General Motors' talks with its labor union have broken down over GM's obligation to pay $20B (yes, that's a B and not an M) in connection with retirees' health benefits. That's not the pension payments, mind you -- that's health care benefits for those on pensions. No wonder the UAW wanted the government to lend GM money last year.
GM's obligations to suppliers and the union impact GM's flexibility to restructure operations. In particular, collectively-bargained labor contracts specify job titles with sufficient detail to preclude GM from implementing cross-training programs, and bar programs in which managers would participate with laborers in quality circle production schemes on the theory that managers' power to do what union members might do would undermine the assurance that labor would be performed by union members. In short, GM has been barred for decades from implementing Deming-style quality assurance concepts that its Japanese competitors mastered during the second half of the last century. A look at recent recalls suggests that US manufactorers are overrepresented, and that Japanese manufacturers are overwhelmingly underrepresented.
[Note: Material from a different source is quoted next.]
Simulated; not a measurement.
{"formula": "Rb2ZrF6", "space_group": "P-3m1", "property": "the optical frequencies, with the atoms that move in each", "method": {"name": "lattice dynamics at Γ, starting from the crystal as relaxed in r²SCAN+D3", "program": "our DFT code", "run_in": "r²SCAN+D3", "as_run": ["Our DFT code calculated the vibrations at Γ by perturbation theory in r²SCAN+D3, for the relaxed crystal."], "in_general": "The harmonic frequencies at the zone centre of the primitive cell are calculated in the ground state's own method and magnetic order, for a metal or an insulator. They leave out the longitudinal shift, anharmonicity and the rest of the zone, so they can't show that a crystal is stable. Against 15 or more crystals' measurements, r²SCAN's and HSE06's highest frequency was typically 2 or 3% off, more if soft. Our DFT code gives the force constants, or VASP the forces on displaced atoms, from which our own scripts take them. The scripts impose the crystal's symmetry and the acoustic sum rule, and find the modes."}, "notes": ["Our DFT code calculated the vibrations at Γ by perturbation theory in r²SCAN+D3, for the relaxed crystal."], "values": {"lowest_optical_vibration_at_Γ_in_cm⁻¹": 50, "highest_vibration_at_Γ_without_the_longitudinal_shift_in_cm⁻¹": 581}, "structure": {"cell": {"a": 6.087, "c": 4.728}, "sites": [["Rb", "2d", "1/3", "2/3", 0.2994], ["Zr", "1a", 0, 0, 0], ["F", "6i", 0.1601, 0.8399, 0.7677]], "relaxed_in": "r²SCAN+D3", "starting_structure": "a measured one from the Crystallography Open Database"}, "notes_on_the_results": {"notes": ["Optical vibrations at Γ in cm⁻¹, each with the element that has the largest share of its kinetic energy: 50 (100% F), 78 (100% Rb), 80 (×2, 78% F), 91 (×2, 78% Rb), 93 (54% Rb), 96 (×2, 53% Rb), 147 (×2, 100% F), 153 (100% F), 160 (65% F), 216 (×2, 64% F), 231 (×2, 100% F), 251 (100% F), 467 (×2, 100% F), 493 (77% F), 503 (×2, 71% F), 581 (100% F). In a polar crystal these are the transverse frequencies.", "Each element's frequency in cm⁻¹, if one of its atoms moved in every primitive cell, all in step, with the other atoms held, as a root mean square over sites and directions: Rb 80, Zr 289 and F 303. The root mean square of all the frequencies at Γ, with the three acoustic ones as zero, is 268 cm⁻¹."]}, "run_times": {"this_calculation": ["Our DFT code, r²SCAN+D3 DFPT Γ-point phonons with their ground state (9 atoms, 80 k-points): 48 s on 16 vCPUs (Intel Xeon)."]}}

American workers are highly motivated and skilled and creative. Artificially classifying them according to World War Two era job titles and setting them loose in plants in which they can't take turns with managers at the machines that make the place run is a recipe for (a) managers who never learn how the work is really done (and thus can't manage with any particular depth of understanding), and (b) employees who aren't allowed to understand the whole product being made (and thus can't contribute meaningfully to the product's development or improvement). In an ideal world, feedback systems would connect assembly personnel to engineers so that improvements could quickly be implemented and quality improved and overhead reduced. The existing system ensures that this is utterly impossible. It's a crime against the principle of free competition to shackle both the employees and the employers into such a scheme. Contract avoidance in bankruptcy might offer some help in this regard, assuming that GM still wants to build cars and its employees still want to help build them.
It's clear that something drastic is needed to enable GM, and its American competitors, to become competitive after years of declining global and domestic sales share. The question is whether it's now too late.